WHAT THE TASK REQUIRES: Decide whether each statement agrees with the blog text about a Happiness Project. For each one, answer yes or no and quote the deciding words of the text exactly. (a) The narrator claims to be a poet. (b) The narrator was halfway through the book when the wish to embark on a Happiness Project became certain. (c) The narrator wrote down the suggestions and mantras from the book read previously.

SOURCE EXTRACT:
>>
My Happiness Project

I couldn't wait to get my hands on Gretchen Rubin's newest book, Happier at Home.  As I read the forward, I knew this book was right up my alley.  It's as if Gretchen is in my head and is perfectly communicating the thoughts and feelings in my mind - something I've never had the ability to do well.  So reading what someone else has written that corresponds to my thoughts is reassuring.  As I'm nodding in agreement throughout the book, I find myself getting frustrated with myself that I had to read someone else's work to realize what is really going on in my head.  I don't beat myself up too badly though because not everyone has the same talents.  I am not a writer, a poet, or a lecturer and I'm okay with that.

Halfway through the book, I knew I wanted to embark on my own Happiness Project.  I had previously read, "The Happiness Project" and contemplated doing one then, but I never took the time to do it.  I internalized many of her suggestions and mantras but without writing them down, I realized I kept slipping and had nothing to hold myself accountable to.  It didn't take me long in this second book to realize I had dropped the ball the first time around and I vowed to not let this second opportunity pass me by.
<<
MATERIAL PROVIDED:
>>
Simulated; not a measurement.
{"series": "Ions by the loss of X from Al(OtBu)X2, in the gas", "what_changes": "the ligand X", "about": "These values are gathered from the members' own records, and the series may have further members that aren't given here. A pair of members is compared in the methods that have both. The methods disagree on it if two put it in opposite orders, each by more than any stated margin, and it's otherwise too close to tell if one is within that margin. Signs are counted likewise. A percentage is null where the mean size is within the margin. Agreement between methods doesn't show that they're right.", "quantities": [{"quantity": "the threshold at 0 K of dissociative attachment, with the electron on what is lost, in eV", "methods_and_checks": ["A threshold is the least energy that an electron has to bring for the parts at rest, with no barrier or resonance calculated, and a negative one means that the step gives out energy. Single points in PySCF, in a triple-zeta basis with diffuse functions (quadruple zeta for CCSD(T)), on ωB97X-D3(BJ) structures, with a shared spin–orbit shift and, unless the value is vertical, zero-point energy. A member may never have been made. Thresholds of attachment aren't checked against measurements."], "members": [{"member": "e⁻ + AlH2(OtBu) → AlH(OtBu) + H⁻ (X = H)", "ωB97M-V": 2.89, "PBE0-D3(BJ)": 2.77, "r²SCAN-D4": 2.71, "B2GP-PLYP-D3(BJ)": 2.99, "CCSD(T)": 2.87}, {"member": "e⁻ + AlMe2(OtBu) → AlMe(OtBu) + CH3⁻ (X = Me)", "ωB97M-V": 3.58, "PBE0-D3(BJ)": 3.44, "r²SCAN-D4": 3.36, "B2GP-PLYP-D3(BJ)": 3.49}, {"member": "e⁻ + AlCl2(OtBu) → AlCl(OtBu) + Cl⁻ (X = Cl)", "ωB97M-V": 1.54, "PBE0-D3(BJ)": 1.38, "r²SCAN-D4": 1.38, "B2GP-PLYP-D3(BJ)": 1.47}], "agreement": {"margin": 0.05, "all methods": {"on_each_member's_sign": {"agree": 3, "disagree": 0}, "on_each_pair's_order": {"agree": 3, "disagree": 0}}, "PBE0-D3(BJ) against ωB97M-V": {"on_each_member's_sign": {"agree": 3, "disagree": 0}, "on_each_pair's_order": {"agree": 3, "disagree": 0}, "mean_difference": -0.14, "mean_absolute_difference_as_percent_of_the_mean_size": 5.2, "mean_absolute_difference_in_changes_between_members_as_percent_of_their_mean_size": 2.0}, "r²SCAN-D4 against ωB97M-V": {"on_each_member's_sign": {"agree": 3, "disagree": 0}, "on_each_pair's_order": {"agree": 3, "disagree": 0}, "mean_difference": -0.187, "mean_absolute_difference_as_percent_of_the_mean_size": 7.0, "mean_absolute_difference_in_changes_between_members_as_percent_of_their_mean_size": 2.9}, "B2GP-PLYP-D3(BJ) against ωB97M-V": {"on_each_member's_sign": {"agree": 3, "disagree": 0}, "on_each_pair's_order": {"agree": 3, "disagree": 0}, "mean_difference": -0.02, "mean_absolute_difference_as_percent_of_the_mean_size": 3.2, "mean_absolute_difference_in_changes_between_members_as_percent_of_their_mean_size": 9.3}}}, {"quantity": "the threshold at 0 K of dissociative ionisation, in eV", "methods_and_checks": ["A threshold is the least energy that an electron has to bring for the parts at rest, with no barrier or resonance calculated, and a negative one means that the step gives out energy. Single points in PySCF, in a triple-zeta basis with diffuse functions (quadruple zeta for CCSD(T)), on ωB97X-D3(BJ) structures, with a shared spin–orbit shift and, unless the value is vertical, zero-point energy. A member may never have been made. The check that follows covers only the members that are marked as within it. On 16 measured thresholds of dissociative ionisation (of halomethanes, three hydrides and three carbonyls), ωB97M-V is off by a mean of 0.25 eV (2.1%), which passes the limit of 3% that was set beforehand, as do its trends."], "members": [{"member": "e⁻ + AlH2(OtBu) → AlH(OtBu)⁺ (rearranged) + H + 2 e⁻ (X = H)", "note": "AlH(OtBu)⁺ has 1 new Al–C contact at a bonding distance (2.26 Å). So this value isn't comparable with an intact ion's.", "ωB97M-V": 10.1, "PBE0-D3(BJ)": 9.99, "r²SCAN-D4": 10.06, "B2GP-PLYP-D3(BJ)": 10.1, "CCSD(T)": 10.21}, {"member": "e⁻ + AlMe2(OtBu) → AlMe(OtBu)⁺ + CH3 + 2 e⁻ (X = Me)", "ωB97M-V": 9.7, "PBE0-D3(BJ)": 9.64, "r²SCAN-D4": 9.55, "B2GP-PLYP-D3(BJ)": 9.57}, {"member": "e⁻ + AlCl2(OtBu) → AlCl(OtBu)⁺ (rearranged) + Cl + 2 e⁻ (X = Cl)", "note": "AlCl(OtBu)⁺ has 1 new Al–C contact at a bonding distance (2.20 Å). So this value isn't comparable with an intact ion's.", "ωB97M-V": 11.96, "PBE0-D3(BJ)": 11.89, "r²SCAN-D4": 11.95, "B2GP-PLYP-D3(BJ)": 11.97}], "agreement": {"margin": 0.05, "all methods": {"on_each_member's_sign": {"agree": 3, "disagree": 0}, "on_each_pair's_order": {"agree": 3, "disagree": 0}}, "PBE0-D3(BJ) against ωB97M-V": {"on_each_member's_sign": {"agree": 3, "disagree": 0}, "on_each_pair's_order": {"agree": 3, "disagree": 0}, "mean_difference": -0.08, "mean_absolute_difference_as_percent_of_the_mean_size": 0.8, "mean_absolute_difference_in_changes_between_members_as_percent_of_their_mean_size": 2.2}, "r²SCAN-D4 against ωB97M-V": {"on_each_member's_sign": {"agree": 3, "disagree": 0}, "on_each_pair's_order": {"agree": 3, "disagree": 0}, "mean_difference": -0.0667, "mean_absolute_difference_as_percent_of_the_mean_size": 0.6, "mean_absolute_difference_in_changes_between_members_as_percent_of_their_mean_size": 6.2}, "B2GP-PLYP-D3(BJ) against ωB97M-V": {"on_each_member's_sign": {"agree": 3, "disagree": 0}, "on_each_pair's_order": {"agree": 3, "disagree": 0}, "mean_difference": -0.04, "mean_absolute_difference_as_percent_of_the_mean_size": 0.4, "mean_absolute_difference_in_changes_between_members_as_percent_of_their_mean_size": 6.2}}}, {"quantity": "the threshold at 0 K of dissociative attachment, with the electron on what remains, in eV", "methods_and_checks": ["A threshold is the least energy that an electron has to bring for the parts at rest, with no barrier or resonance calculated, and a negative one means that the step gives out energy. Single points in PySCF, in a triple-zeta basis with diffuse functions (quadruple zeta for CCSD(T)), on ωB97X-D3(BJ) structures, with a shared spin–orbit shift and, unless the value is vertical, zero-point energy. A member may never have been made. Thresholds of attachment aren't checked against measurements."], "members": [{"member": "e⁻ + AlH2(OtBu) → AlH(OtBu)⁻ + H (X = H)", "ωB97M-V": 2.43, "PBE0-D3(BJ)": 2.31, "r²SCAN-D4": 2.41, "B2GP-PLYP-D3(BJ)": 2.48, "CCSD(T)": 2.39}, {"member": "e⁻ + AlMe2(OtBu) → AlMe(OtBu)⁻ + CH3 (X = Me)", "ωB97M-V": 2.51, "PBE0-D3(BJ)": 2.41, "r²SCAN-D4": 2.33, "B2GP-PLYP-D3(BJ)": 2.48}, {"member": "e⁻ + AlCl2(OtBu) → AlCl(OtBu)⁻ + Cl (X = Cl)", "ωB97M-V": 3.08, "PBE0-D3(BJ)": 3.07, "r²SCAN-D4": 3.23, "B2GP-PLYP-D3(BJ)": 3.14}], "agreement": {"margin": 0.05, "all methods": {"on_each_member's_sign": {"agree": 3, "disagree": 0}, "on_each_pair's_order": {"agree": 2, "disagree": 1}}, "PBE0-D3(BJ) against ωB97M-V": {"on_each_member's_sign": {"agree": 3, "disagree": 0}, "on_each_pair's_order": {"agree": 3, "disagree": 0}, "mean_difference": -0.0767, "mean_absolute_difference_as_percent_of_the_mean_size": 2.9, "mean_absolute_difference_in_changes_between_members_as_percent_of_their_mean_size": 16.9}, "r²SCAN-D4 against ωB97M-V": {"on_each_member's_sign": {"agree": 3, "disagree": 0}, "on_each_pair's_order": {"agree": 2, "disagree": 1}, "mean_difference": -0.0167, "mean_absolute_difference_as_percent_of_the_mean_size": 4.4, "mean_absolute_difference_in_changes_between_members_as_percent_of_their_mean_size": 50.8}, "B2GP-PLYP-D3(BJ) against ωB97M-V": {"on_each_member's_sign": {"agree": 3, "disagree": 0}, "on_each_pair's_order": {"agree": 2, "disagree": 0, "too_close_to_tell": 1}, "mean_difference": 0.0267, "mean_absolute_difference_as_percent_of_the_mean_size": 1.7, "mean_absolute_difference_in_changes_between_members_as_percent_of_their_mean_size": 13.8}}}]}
<<
FINISHED TASK:
(a) No: "I am not a writer, a poet, or a lecturer".
(b) Yes: "Halfway through the book, I knew I wanted to embark on my own Happiness Project."
(c) No: "I internalized many of her suggestions and mantras but without writing them down".